List<Integer> times = new ArrayList<>();
int hour = 16;
int minute = 25;
int time = hour * 60 + minute;
times.add(time);

I need the mean and the standard deviation of times in order to achieve a list of non-outlier times. However, the ordinary mean and standard deviation don't seem to work. Here is what I'm doing right now:

private List<String> getNonOutlierTimes() {

   int mean = convertToTime((times.stream().mapToInt(Integer::intValue).sum()) / times.size());
   int sd = (int) calculateStandardDeviation(mean);
   int maxTime = (int) (mean + 1.5 * sd);
   int minTime = (int) (mean - 1.5 * sd);

   List<Integer> nonOutliers = new ArrayList<>();

   for (int i = 0; i < times.size(); i++) {

       if ((times.get(i) <= maxTime) && (times.get(i) >= minTime)) {
                nonOutliers.add(times.get(i));
       }
   }

   List<String> nonOutliersStr = new ArrayList<>();

   for (Integer nonOutlier : nonOutliers) {
        nonOutliersStr.add(convertIntTimesToStr(nonOutlier));
   }

   return nonOutliersStr;
}


private int convertToTime(int a) {

   if ((a < 24*60) && (a >= 0)) {
            return a;
        } else if (a < 0) {
            return 24*60 + a;
        } else {
            return a % (24*60);
        }

}

private double calculateStandardDeviation(int mean) {

        int sum = 0;
        for (int j = 0; j < times.size(); j++) {
            int time = convertToTime(times.get(j));
            sum = sum + ((time - mean) * (time - mean));
        }
        double squaredDiffMean = (double) (sum) / (times.size());

        return (Math.sqrt(squaredDiffMean));
    }


private String convertIntTimesToStr(int time) {

        String hour = (time / 60) + "";
        int minute = time % 60;
        String minuteStr = minute < 10 ? "0" + minute : "" + minute;

        return hour + ":" + minuteStr;
    }

Although all calculations are based on valid statistics, the calculated mean and sd seem irrelevant. For example when the times list contains the following:

225 (03:45 am), 90 (01:30 am), 0 (12:00 am), 1420 (11:40 pm), 730 (12:10 pm)

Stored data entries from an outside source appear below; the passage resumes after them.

Computed values

Crystal & Space group & Theory & Remark & Highest zone-center phonon [cm-1] & measured \\
\hline
rock-salt indium monotelluride & - & AM05 & without LO-TO splitting & 87 & - \\
alpha-trimanganese tetraoxide & - & DFT-PBE & without LO-TO splitting & 584 & highest zone-centre phonon 660 cm⁻¹ (tetragonal spinel, single crystal, 300 K, Raman scattering) \\
tetragonal EuPd2Si2 & I4/mmm & revPBE+D3 & without LO-TO splitting & 415 & highest zone-centre phonon 339 cm⁻¹ (tetragonal ThCr2Si2-type, single crystal, 300 K, Raman scattering) \\
orthorhombic potassium sulphate & - & optB86b-vdW & without LO-TO splitting & 1117 & highest zone-centre phonon 1146 cm⁻¹ (powder, Raman) \\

Crystal & Symmetry & Case & Theory & Remark & Highest zone-center phonon frequency [cm-1] \\
\hline
tetragonal intermetallic CdNbPd$_{2}$ & P4/mmm, tetragonal & - & DFT-PBEsol & without LO-TO splitting & 223 \\
orthorhombic Ga$_{4}$NAs$_{3}$ & Pmm2, orthorhombic & on the lattice of Ga4NP3 & DFT-HSE06 & without LO-TO splitting & 607 \\
O1-NiO$_{2}$ & - & - & r²SCAN+D3(BJ) & without LO-TO splitting & 683 \\
monoclinic ScBiSb$_{2}$Se$_{2}$Te$_{4}$ & Pm, monoclinic & - & PET-MAD-S 1.6+D3(BJ) (machine-learned potential) & without LO-TO splitting & 226 \\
Calculated properties

## Cl2Co, atomically thin sheet, +3.6% biaxial strain in its plane
PBE results
EA: 5.98 eV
DFT results

At the r2SCAN level, La2YCo9 [R-3m] shows a local magnetic moment on La of -0.32 μB and a local magnetic moment on Y of -0.28 μB. At the r2SCAN level, LaNiRhGe2 [I-4m2] shows a local magnetic moment on La of 0.05 μB, a local magnetic moment on Ni of 0.57 μB and a local magnetic moment on Rh of 0.35 μB.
Q: What does r2SCAN+U give for the barium cobalt ruthenium oxide Ba$_2$CoRuO$_6$ [C2/m]?
A: The net spin moment is 0.00 Bohr magnetons per atom.

Q: What does r2SCAN give for the nickel gallium germanide Ni$_6$GaGe [P4/mmm]?
A: The net spin moment is 0.16 Bohr magnetons per atom.

Task: estimate the r2SCAN+rVV10 result for the sodium uranium hafnium telluride Na$_2$UHf$_2$Te$_6$ [C2/m].
Answer: net spin moment 0.32 Bohr magnetons per atom

Task: estimate the r2SCAN result for BiRhIrO6 [P42nm].
Answer: net spin moment 0.00 Bohr magnetons per atom

Task: estimate the r2SCAN result for Pb$_2$Cu(BO$_3$)$_2$ [P2$_1$/c].
Answer: net spin moment 0.09 Bohr magnetons per atom

Q: What does r2SCAN+U+rVV10 give for K3Cr2Cl9 [P63/m]?
A: The net spin moment is 0.00 Bohr magnetons per atom.

Task: estimate the r2SCAN result for Ce$_2$Cu$_2$O$_2$TeSe [P4mm].
Answer: net spin moment 0.25 Bohr magnetons per atom

Q: What does r2SCAN give for intermetallic RuPd$_2$Pt$_2$ [R-3m]?
A: The net spin moment is 0.00 Bohr magnetons per atom.

Task: estimate the r2SCAN+U result for MgNiMn3O8 [R-3m].
Answer: net spin moment 0.54 Bohr magnetons per atom

Task: estimate the r2SCAN+U result for the calcium copper nickel oxide CaCu$_3$Ni$_4$O$_{12}$ [Im-3].
Answer: net spin moment 0.15 Bohr magnetons per atom

Task: estimate the r2SCAN+rVV10 result for the lanthanum arsenide La$_3$As$_2$ [P-3m1].
Answer: net spin moment 0.11 Bohr magnetons per atom

Task: estimate the r2SCAN+rVV10 result for the lanthanum neptunium bromide LaNpBr$_6$ [P-6].
Answer: net spin moment 0.00 Bohr magnetons per atom

Task: estimate the r2SCAN result for intermetallic Sc$_{12}$Ni$_5$In [Immm].
Answer: net spin moment 0.00 Bohr magnetons per atom

Q: What does r2SCAN give for the thallium copper aluminum fluoride TlCuAlF$_6$ [C2]?
A: The net spin moment is 0.11 Bohr magnetons per atom.

Task: estimate the r2SCAN result for intermetallic Fe$_6$Pd$_{12}$Zn [R-3].
Answer: net spin moment 1.21 Bohr magnetons per atom

Q: What does r2SCAN give for the sodium aluminum fluoride Na$_3$AlF$_7$ [P-1]?
A: The net spin moment is 0.09 Bohr magnetons per atom.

{"formula": "alpha-quartz germanium dioxide", "sg": "P3₁21, No. 152", "case": "Mo at an interstitial site (Moᵢ)", "xc": "HSE06", "remark": "a lower state may be missing; less sure for a partly filled d or f shell; the host's gap may be too narrow; this method missed its lab check", "(+1/0) defect level above the top of the valence band [eV]": 4.16, "(+1/0) defect level below the bottom of the conduction band [eV]": 1.70, "(0/-1) defect level above the top of the valence band [eV]": 4.88, "(0/-1) defect level below the bottom of the conduction band [eV]": 0.97, "(-1/-2) defect level above the top of the valence band [eV]": 5.18, "(-1/-2) defect level below the bottom of the conduction band [eV]": 0.68}
{"formula": "N on O's site in amorphous InGaZnO4 of low density (4.75 g/cm³)", "case": "at an O site originally bonded to Zn at 2.06 Å, In at 2.07 Å, In at 2.09 Å", "xc": "r2SCAN", "remark": "a learned potential made the glass; not checked against measurements, and a related check on crystals missed; one site in one model", "(+1/-1) defect level above the top of the valence band [eV]": 0.37}
{"formula": "Au_ad on free-standing ML 2H-MoTe₂", "xc": "r2SCAN+rVV10", "remark": "such values missed their lab check", "(+1/0) defect level above the top of the valence band [eV]": 0.10, "(+1/0) defect level below the bottom of the conduction band [eV]": 1.07, "vacuum-referenced (+1/0) charge transition level [eV]": -4.97, "(0/-1) defect level above the top of the valence band [eV]": 1.01, "(0/-1) defect level below the bottom of the conduction band [eV]": 0.16, "vacuum-referenced (0/-1) charge transition level [eV]": -4.07}
{"formula": "silicon-I", "case": "Nb at an interstitial site (Nbᵢ), net spin 3 μB at charge +2 and 2 μB at charge +1", "experiment": "Si (Fd-3m): defect level above the valence band 0.18 eV (single crystal, for Nb, double donor, interstitial, DLTS)", "xc": "HISS", "remark": "this method missed its lab check", "(+2/+1) defect level above the top of the valence band [eV]": 0.44, "(+2/+1) defect level below the bottom of the conduction band [eV]": 0.98}
{"formula": "an adatom of Au on free-standing monolayer SnSe (puckered)", "xc": "dielectric-dependent range-separated hybrid r2SCAN", "remark": "such values missed their lab check", "(+1/-1) defect level above the top of the valence band [eV]": 1.23, "(+1/-1) defect level below the bottom of the conduction band [eV]": 0.96, "vacuum-referenced (+1/-1) charge transition level [eV]": -3.85}
{"formula": "cubic dysprosium oxide", "case": "Mo at an interstitial site (Moᵢ)", "xc": "DD-RSH-CAM", "remark": "a lower state may be missing; less sure for a partly filled d or f shell; an unsure finite-size correction; the host's gap may be too wide; this method missed its lab check", "(+6/+5) defect level above the top of the valence band [eV]": 1.28, "(+6/+5) defect level below the bottom of the conduction band [eV]": 5.45}
{"formula": "α-AlF3", "sg": "R-3c", "case": "O on F's site", "xc": "G₀W₀@r2SCAN + r2SCAN relaxation energies", "remark": "the host's gap may be too narrow; not converged with the cell's size; not checked against measurements", "(0/-1) defect level above the top of the valence band [eV]": 7.35}
{"formula": "monoclinic zirconia", "sg": "P2₁/c, No. 14", "case": "W-for-Zr substitution (W(Zr)), in its lowest form at each charge", "xc": "DD-r2SCAN", "remark": "not checked against measurements", "(+2/+1) defect level above the top of the valence band [eV]": 3.25, "shift per unit pressure of the (+2/+1) defect level measured from the valence band edge, ET − EV [meV/GPa]": 9, "∂(E_CBM − ε(+2/+1))/∂P [meV/GPa]": -7}
{"formula": "molybdenite (molybdenum disulfide)", "sg": "P6₃/mmc, No. 194", "case": "P-for-S substitution (P(S))", "xc": "r2SCAN+rVV10 with HSE06 band edges + a hydrogenic model with r2SCAN's band mass", "remark": "this method missed its lab check", "(0/-1) defect level above the top of the valence band [eV]": 0.09, "(0/-1) defect level below the bottom of the conduction band [eV]": 1.39}
{"formula": "GaAl7N8", "sg": "Cm", "case": "As on Ga's site, an ordered alloy", "xc": "r2SCAN with HSE06 band edges", "remark": "a charge may not be stable; the host's gap may be too narrow", "(0/-1) defect level above the top of the valence band [eV]": 4.57, "(0/-1) defect level below the bottom of the conduction band [eV]": 0.66, "(-1/-2) defect level above the top of the valence band [eV]": 4.63, "(-1/-2) defect level below the bottom of the conduction band [eV]": 0.60}
{"formula": "free-standing 1T-ZrS₂ monolayer with Mo at the Zr site", "xc": "r2SCAN+rVV10", "remark": "such values missed their lab check", "(+2/+1) defect level above the top of the valence band [eV]": -0.02, "(+2/+1) defect level below the bottom of the conduction band [eV]": 1.56, "vacuum-referenced (+2/+1) charge transition level [eV]": -6.82, "(+1/0) defect level above the top of the valence band [eV]": 0.33, "(+1/0) defect level below the bottom of the conduction band [eV]": 1.20, "vacuum-referenced (+1/0) charge transition level [eV]": -6.47}
{"formula": "rutile tin dioxide", "sg": "P4₂/mnm, No. 136", "case": "Gd-for-Sn substitution (Gd(Sn))", "xc": "DD-RSH-CAM", "remark": "a lower state may be missing; the host's gap may be too wide; this method missed its lab check; 4f levels left out", "(0/-1) defect level above the top of the valence band [eV]": 1.78, "(0/-1) defect level below the bottom of the conduction band [eV]": 2.36}
{"formula": "4H-silicon carbide", "sg": "P6₃mc, No. 186", "case": "P at an interstitial site (Pᵢ)", "xc": "G₀W₀@r2SCAN + r2SCAN relaxation energies", "remark": "a lower state may be missing; an unsure finite-size correction; the host's gap may be too narrow; not converged with the cell's size; not checked against measurements", "(+3/+1) defect level above the top of the valence band [eV]": 1.09}
{"formula": "wurtzite GaN", "sg": "P63mc", "case": "Ge on N's site, net spin 2 μB at charge +1 and 1 μB at charge 0", "xc": "HSE06", "(+1/0) defect level above the top of the valence band [eV]": 1.33, "(+1/0) defect level below the bottom of the conduction band [eV]": 1.88}
{"formula": "h-boron nitride", "case": "Si-for-B substitution (Si(B))", "experiment": "BN (h-BN, P63/mmc): defect level below the conduction band 1.2 eV (film, for Si, donor, approximate, measured above 700 K, temperature-dependent resistivity); BN (hexagonal, P63/mmc): defect level below the conduction band 1.2 eV (film, for Si, donor, measured above 700 K, temperature-dependent resistivity)", "xc": "r2SCAN+rVV10 with HSE06 band edges", "remark": "a charge may not be stable; the host's gap may be too narrow; this method missed its lab check", "(+1/0) defect level above the top of the valence band [eV]": 3.56, "(+1/0) defect level below the bottom of the conduction band [eV]": 1.96, "(0/-1) defect level above the top of the valence band [eV]": 3.68, "(0/-1) defect level below the bottom of the conduction band [eV]": 1.83}
{"formula": "cubic boron arsenide", "sg": "F4̄3m, No. 216", "case": "Cl at an interstitial site (Clᵢ)", "xc": "DD-RSH-CAM", "remark": "a lower state may be missing; this method missed its lab check", "(+1/0) defect level above the top of the valence band [eV]": 1.03, "(+1/0) defect level below the bottom of the conduction band [eV]": 0.76}
{"formula": "alpha-Si3N4", "sg": "P31c", "case": "Ag on Si's site, on the 6c site with 4 N neighbours at a mean 1.74 Å", "xc": "HSE06", "remark": "less sure for a partly filled d or f shell; the host's gap may be too narrow", "(-2/-3) defect level above the top of the valence band [eV]": 3.42, "(-2/-3) defect level below the bottom of the conduction band [eV]": 2.71}
{"formula": "Al₇InN₈", "sg": "Cm, No. 8", "case": "B-for-Al substitution (B(Al)), an ordered alloy, on the 4b site with 4 N neighbours at a mean 1.89 Å", "xc": "DD-RSH-CAM", "remark": "a charge may not be stable", "(+4/+3) defect level above the top of the valence band [eV]": 0.14, "(+4/+3) defect level below the bottom of the conduction band [eV]": 5.08}
{"formula": "rock-salt magnesium oxide", "case": "P-for-O substitution (P(O)), net spin 2 μB at charge +1 and 1 μB at charge 0", "xc": "r2SCAN", "remark": "this method missed its lab check", "(+1/0) defect level above the top of the valence band [eV]": 1.49, "(+1/0) defect level below the bottom of the conduction band [eV]": 4.20}
{"formula": "Co_W–V_Se complex in free-standing monolayer 2H-WSe₂", "xc": "dielectric-dependent range-separated hybrid r2SCAN", "remark": "such values missed their lab check", "(-1/-2) defect level above the top of the valence band [eV]": 2.31, "(-1/-2) defect level below the bottom of the conduction band [eV]": 0.27, "vacuum-referenced (-1/-2) charge transition level [eV]": -3.46}
{"formula": "cubic diamond (carbon)", "case": "Re on a lattice site (Re(C))", "xc": "r2SCAN with HSE06 band edges", "remark": "spin-orbit coupling matters here, and is left out; less sure for a partly filled d or f shell; the host's gap may be too narrow", "(+1/0) defect level above the top of the valence band [eV]": 1.75, "(+1/0) defect level below the bottom of the conduction band [eV]": 3.55}
{"formula": "bixbyite indium oxide", "case": "Si–O defect pair (Si(In)–Oᵢ), in its lowest form at each charge", "xc": "DD-r2SCAN", "remark": "not checked against measurements", "(+2/+1) defect level above the top of the valence band [eV]": 1.01, "shift per unit pressure of the (+2/+1) defect level measured from the valence band edge, ET − EV [meV/GPa]": -6, "∂(E_CBM − ε(+2/+1))/∂P [meV/GPa]": 41}
{"formula": "monoclinic hafnium oxide", "case": "Au-for-Hf substitution (Au(Hf)), net spin 0 μB at charge -1 and 1 μB at charge -2", "xc": "HISS", "remark": "this method missed its lab check", "(-1/-2) defect level above the top of the valence band [eV]": 3.94, "(-1/-2) defect level below the bottom of the conduction band [eV]": 2.64}
{"formula": "corundum (alumina)", "case": "Fe-for-Al substitution (Fe(Al)), net spin 3 μB at charge +2 and 2 μB at charge +1", "xc": "HSE06", "(+2/+1) defect level above the top of the valence band [eV]": 0.57, "(+2/+1) defect level below the bottom of the conduction band [eV]": 7.54}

Computed values

crystal, space group, system, theory, median phonon MFP for thermal transport [nm], median v_g of heat-carrying phonons [km s⁻¹], thermal-conductivity-weighted median phonon lifetime [ps]
orthorhombic ZnP2 (zinc diphosphide), Pna21, calculated at 600 K, r2SCAN, 190, 3.2, 45
cubic TaPtAl, F-43m, calculated at 600 K, r2SCAN, 76, 2.3, 32
monoclinic ZrS2 (zirconium disulphide), P21/m, calculated at 300 K, r2SCAN, 45, 2.9, 14
Ba2LaSbO6, R-3, at 300 K, r2SCAN, 1.6, 1.8, 0.92
rhombohedral Ag2ZrTeO6, R-3, calculated at 600 K, r2SCAN, 3.1, 2.7, 1.3
monoclinic CdZn2S3, Cc, calculated at 600 K, r2SCAN, 98, 2.5, 36
orthorhombic Mn2SiSe4, Pnma, calculated at 300 K, r2SCAN, 23, 2.1, 9.3
cubic Zr3Zn3N, Fd-3m, calculated at 600 K, r2SCAN, 16, 2.9, 5.5
triclinic NbO2 (niobium(IV) oxide), P-1, calculated at 300 K, r2SCAN, 32, 3.3, 8.1
monoclinic Cu2MnSnTe3S, Cm, calculated at 300 K, r2SCAN+rVV10, 93, 1.8, 47
Ho2Sn2O7, Fd-3m, at 300 K, r2SCAN, 57, 3.4, 11
rhombohedral K2Sm2IrO7, R-3c, calculated at 600 K, r2SCAN, 14, 2.3, 5.4
rocksalt gallium mononitride, Fm-3m, calculated at 300 K, r2SCAN, 22, 5.1, 4.3
triclinic Ba2Cu7(AsO4)6, P-1, calculated at 600 K, r2SCAN, 13, 2.5, 5.2
NiC2O4, P21/c, at 300 K, r2SCAN+U, 23, 3.6, 6.0
monoclinic SrLaZnRuO6, Pc, calculated at 300 K, r2SCAN, 33, 2.9, 9.7
monoclinic InSbS, Cm, calculated at 600 K, r2SCAN+rVV10, 31, 1.8, 16
orthorhombic BaYCuS3, Cmcm, calculated at 300 K, r2SCAN, 16, 2.2, 8.8
triple perovskite barium nickel niobate, -, calculated at 300 K, r2SCAN+U, 33, 2.9, 11
GdBiO4, P21/c, at 300 K, r2SCAN, 25, 2.4, 9.4
Sr3CuPtO6, C2/c, at 600 K, r2SCAN, 14, 2.7, 4.6
BiO2, C2/c, at 300 K, r2SCAN, 20, 2.0, 11
monoclinic Na4PbGe2S6, C2, calculated at 300 K, r2SCAN, 15, 2.0, 6.8
tetragonal NaMgAs, P4/nmm, calculated at 300 K, r2SCAN, 7.9, 2.5, 3.2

Calculated properties

crystal & symmetry & case & experimental value & functional & result \\
\hline
alpha-quartz SiO2 & P3221 & - & band gap = 9.0 eV (quartz, approximate) & DFT (r2SCAN) & calculated band gap 6.60 eV \\
CeIr$_3$ & R-3m, rhombohedral & uniaxial strain ∥ [11-20]: -1.6% & - & PET-OMat-S (machine-learned potential) & energy relative to the unstrained cell 3.030 meV/atom; uniaxial stress, positive in tension -3.389 GPa \\
LaRuPtSi$_2$ & P4/nmm, tetragonal & - & - & hybrid DFT (HSE06) & volume 17.7 Å³ per atom \\
BeCd$_3$TeS$_3$ & Amm2, orthorhombic & - & - & BEEF-vdW & hole mass (harmonic mean over directions) 0.306 m_e; median energy of the optical transitions 5.041 eV \\
CSe$_2$ & Pa-3, cubic & 0.5 GPa & - & r2SCAN+rVV10 & lattice constant a 6.939 Å; density 3.379 g/cm³; mean distance to the nearest neighbour 1.692 Å; shortest distance from C to its first shell of neighbours 1.692 Å; longest distance from C to its first shell of neighbours 1.692 Å; change in volume -5.160 % \\
1T-CrTe$_2$ & P-3m1, trigonal & - & - & PBEsol+DMFT & largest lasting moment of a d shell in the paramagnet 3.116 μB; largest instantaneous moment of a d shell 3.382 μB \\
Sr$_2$AuZn$_3$ & Imm2, orthorhombic & - & - & DFT (r2SCAN) & density of states within about 0.2 eV of the Fermi level 0.628 states/eV per atom \\
Ti2VTe4 & P-1 & +1.6% biaxial strain in the (001) plane & - & PBEsol+DMFT & largest lasting moment of a d shell in the paramagnet 2.521 μB; largest instantaneous moment of a d shell 2.858 μB \\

{"compound": "In2V2O3S3", "space_group": "C2, monoclinic", "system": "↑↓↑↓ spin stacking of (100) planes", "method": "hybrid DFT (HSE06)", "magnetic moment [Bohr magnetons per atom]": 0.00}
{"compound": "Ga3P2As", "space_group": "I-4m2, tetragonal", "method": "DFT-PBE", "bulk modulus [GPa]": 71}
{"compound": "ordered Sc0.25Ga0.25Al0.5N", "space_group": "P4mm, tetragonal", "method": "PET-OMat-S (machine-learned potential)", "mean atomic volume [A^3/atom]": 9.7}
{"compound": "MgSiTa2O8", "space_group": "P2", "method": "DFT-PBEsol", "G_H [GPa]": 95.26, "Young's modulus (Voigt–Reuss–Hill average) [GPa]": 247.5, "Poisson's ratio (Hill)": 0.299, "aggregate compressional wave velocity V_P [km/s]": 6.700, "transverse acoustic velocity v_T in polycrystalline form [km/s]": 3.586}
{"compound": "InBP2", "space_group": "P3m1", "method": "PET-OMat-S (machine-learned potential)", "remark": "without LO-TO splitting", "highest phonon wavenumber at q = 0 (without LO–TO splitting) [cm^-1]": 677}
{"compound": "FeI3O9", "space_group": "P63, hexagonal", "system": "+0.8% uniaxial deformation along [0001]", "method": "DFT-PBE", "remark": "not the ground state; doubtful", "largest on-site spin moment [μ_B]": 3.972, "strain energy [meV/atom]": -0.014, "experimental value": "unstrained FeI3O9 (P63): ordered moment 4.08 μB (for Fe, 1.6 K, neutron powder diffraction)"}
{"compound": "ordered W0.5Mo0.5Al5", "space_group": "P312, trigonal", "system": "pressurized to 8 GPa", "method": "DFT-PBEsol", "theoretical energy gap [eV]": 0.00}
{"compound": "Be2NiAgAl2", "space_group": "Pm, monoclinic", "system": "pressurized to 12 GPa", "method": "DFT-PBEsol", "mean atomic volume [A^3/atom]": 11.9}
{"compound": "NbSiC2", "space_group": "P3m1, trigonal", "method": "DFT-PBE", "crystallographic density D_x [g/cm^3]": 4.875, "mean NN distance [Å]": 1.974, "a-axis lattice constant [Å]": 3.218, "mean distance d_avg of the 4 nearest atoms from the Nb site [Å]": 2.076}
{"compound": "tetragonal AgInS2", "method": "DFT (r2SCAN)", "theoretical energy gap [eV]": 0.81, "experimental value": "band gap 1.9 eV (chalcopyrite, 298 K, low-temperature form)"}
{"compound": "Tl2SbBi", "space_group": "P4/mmm, tetragonal", "method": "DFT-PBE", "remark": "doubtful", "mean Fermi speed [10⁵ m/s]": 6.584}
{"compound": "ordered In0.2Al0.8P", "space_group": "R3m, rhombohedral", "system": "+0.5% uniaxial deformation along [0001]", "method": "GFN1-xTB (tight binding)", "mean atomic volume [A^3/atom]": 22.5}
{"compound": "La2Al3In", "space_group": "Pmm2", "method": "PET-OMat-S (machine-learned potential)", "enthalpy of formation [eV atom⁻¹]": -0.47}
{"compound": "wurtzite GaN", "space_group": "P63mc, hexagonal", "system": "-0.5% uniaxial deformation along [0001]", "method": "DFT-PBEsol", "remark": "without LO-TO splitting", "highest phonon wavenumber at q = 0 (without LO–TO splitting) [cm^-1]": 685, "experimental value": "unstrained GaN (P63mc): highest zone-centre phonon 692 cm⁻¹ (300 K, inelastic x-ray scattering)"}
{"compound": "KLaZr2O6", "space_group": "P4/mmm", "method": "DFT-PBE", "theoretical E_g^dir [eV]": 3.202}
{"compound": "SnGe3", "space_group": "P-6m2", "system": "+2% biaxial strain in the (0001) plane", "method": "DFT (r2SCAN)", "a-axis lattice constant [Å]": 4.257, "unit cell dimension c [Å]": 13.59, "crystallographic density D_x [g/cm^3]": 5.241, "mean NN distance [Å]": 2.510, "shortest Sn–neighbor distance in the first coordination shell [Å]": 2.624, "distance from Sn to its farthest first-shell neighbor [Å]": 2.847}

I need a non-outliers list containing:

1420 (11:40 pm), 0 (12:00 am), 90 (01:30 am), 225 (03:45 am)

where the actual output is:

0 (12:00 am), 90 (01:30 am), 225 (03:45 pm), 730 (12:10 pm)

i.e., I need the mean to be where most of the times are. To be more specific, consider a list of times containing integers 1380 (23:00 or 11:00 pm), 1400 (23:20 or 11:20 pm), and 60 (01:00 am). The mean for these times is 945 (15:45 or 03:45 pm) where I need the mean to lie between 23:00 and 01:00.

I have already found this solution for a list of two times. However, my times.size() is always greater than 2 and I'd also like to calculate the standard deviation, as well. So, I appreciate your help in this regard.

Thanks in advance.


Solution

  • You are not working with real numbers, but with numbers modulo 1440. Division by a natural number is not well defined in this context or better n x = a has n solutions for each a. E.g. 3 x = 300 has as solutions 300 / 3, 1740 / 3 and 3180 / 3 (300, 1740 and 3180 are different representations of the same element 300).

    Therefore you cannot talk about arithmetic mean in the context of time of the day. However the distance between two times of the day is well-defined: the distance between 21:00 and 23:00 is 2 hours as well as the distance between 23:00 and 1:00. Hence we can take another definition of "mean":

    • let's call mean the time of day that minimizes the sum of square distances from the data. That is a property of the usual mean of real numbers.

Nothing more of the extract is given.